_What needs to be done_:
How does the data below read from its first line through the line containing "r²SCAN+rVV10 predicts that monoclinic"? Print those lines exactly.

Saved data entries:
- - - -
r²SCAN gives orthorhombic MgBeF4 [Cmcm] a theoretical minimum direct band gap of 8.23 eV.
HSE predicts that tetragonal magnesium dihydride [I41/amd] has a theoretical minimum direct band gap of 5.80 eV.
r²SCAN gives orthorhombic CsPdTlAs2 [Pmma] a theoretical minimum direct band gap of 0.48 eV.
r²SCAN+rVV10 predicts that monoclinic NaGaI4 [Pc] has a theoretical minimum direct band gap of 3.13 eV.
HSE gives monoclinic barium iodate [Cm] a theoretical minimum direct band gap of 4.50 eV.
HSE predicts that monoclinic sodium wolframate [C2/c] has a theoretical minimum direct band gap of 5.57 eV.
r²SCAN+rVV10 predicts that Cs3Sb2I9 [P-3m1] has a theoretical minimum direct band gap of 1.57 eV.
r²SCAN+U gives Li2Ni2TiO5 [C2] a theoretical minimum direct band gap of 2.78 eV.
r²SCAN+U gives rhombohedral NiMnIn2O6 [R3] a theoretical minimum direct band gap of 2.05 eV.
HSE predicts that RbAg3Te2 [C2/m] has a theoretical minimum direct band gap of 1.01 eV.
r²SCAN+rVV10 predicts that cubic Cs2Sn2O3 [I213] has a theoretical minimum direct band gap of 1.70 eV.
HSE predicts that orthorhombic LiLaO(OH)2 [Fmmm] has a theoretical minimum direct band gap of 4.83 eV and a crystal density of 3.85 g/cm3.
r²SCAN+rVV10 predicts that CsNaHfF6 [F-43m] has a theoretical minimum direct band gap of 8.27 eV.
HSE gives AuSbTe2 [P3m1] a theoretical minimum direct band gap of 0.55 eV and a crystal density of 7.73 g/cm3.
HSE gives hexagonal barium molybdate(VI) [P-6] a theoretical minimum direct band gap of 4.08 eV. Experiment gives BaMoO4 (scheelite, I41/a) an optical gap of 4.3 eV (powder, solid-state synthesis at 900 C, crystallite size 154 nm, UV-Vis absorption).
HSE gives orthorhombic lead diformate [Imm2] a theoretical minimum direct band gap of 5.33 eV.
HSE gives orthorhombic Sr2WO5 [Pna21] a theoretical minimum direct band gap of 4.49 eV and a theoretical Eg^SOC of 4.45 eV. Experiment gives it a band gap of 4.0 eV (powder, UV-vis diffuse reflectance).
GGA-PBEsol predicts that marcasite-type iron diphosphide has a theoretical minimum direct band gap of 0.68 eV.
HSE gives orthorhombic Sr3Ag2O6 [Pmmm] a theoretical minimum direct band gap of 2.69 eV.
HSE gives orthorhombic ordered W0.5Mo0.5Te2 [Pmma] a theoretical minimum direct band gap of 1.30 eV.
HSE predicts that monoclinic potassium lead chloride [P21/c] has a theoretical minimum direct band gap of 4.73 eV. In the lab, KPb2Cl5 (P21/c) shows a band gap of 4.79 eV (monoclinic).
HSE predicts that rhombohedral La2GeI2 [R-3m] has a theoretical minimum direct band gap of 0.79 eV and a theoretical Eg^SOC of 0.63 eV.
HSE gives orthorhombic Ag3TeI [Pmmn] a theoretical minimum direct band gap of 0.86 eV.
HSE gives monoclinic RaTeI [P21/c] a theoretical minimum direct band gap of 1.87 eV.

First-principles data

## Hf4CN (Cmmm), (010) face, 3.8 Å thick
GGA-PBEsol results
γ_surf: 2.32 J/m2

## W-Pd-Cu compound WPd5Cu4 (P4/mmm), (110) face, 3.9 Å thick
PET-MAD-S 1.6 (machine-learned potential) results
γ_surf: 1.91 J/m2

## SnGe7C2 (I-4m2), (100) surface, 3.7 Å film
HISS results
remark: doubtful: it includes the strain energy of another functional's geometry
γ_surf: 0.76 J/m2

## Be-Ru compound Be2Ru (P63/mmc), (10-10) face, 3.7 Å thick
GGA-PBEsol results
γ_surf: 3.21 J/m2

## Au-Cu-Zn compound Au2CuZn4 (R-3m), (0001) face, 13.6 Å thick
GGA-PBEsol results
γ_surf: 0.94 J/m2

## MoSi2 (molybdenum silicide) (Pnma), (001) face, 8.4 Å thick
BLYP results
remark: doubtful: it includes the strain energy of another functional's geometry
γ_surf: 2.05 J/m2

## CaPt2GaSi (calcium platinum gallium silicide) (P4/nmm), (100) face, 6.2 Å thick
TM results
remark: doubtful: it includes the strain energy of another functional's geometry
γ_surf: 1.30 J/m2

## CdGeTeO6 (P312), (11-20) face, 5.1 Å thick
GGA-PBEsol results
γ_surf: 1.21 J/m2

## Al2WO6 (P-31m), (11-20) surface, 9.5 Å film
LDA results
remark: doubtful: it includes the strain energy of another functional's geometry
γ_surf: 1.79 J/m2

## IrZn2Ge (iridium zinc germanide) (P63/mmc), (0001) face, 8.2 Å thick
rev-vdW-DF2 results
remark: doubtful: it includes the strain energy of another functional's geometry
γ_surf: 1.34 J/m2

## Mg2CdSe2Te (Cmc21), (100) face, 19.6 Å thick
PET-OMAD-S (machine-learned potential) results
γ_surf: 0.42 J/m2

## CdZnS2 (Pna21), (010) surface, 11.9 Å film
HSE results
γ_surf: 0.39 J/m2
- - - -
_Expected answer_:
r²SCAN gives orthorhombic MgBeF4 [Cmcm] a theoretical minimum direct band gap of 8.23 eV.
HSE predicts that tetragonal magnesium dihydride [I41/amd] has a theoretical minimum direct band gap of 5.80 eV.
r²SCAN gives orthorhombic CsPdTlAs2 [Pmma] a theoretical minimum direct band gap of 0.48 eV.
r²SCAN+rVV10 predicts that monoclinic NaGaI4 [Pc] has a theoretical minimum direct band gap of 3.13 eV.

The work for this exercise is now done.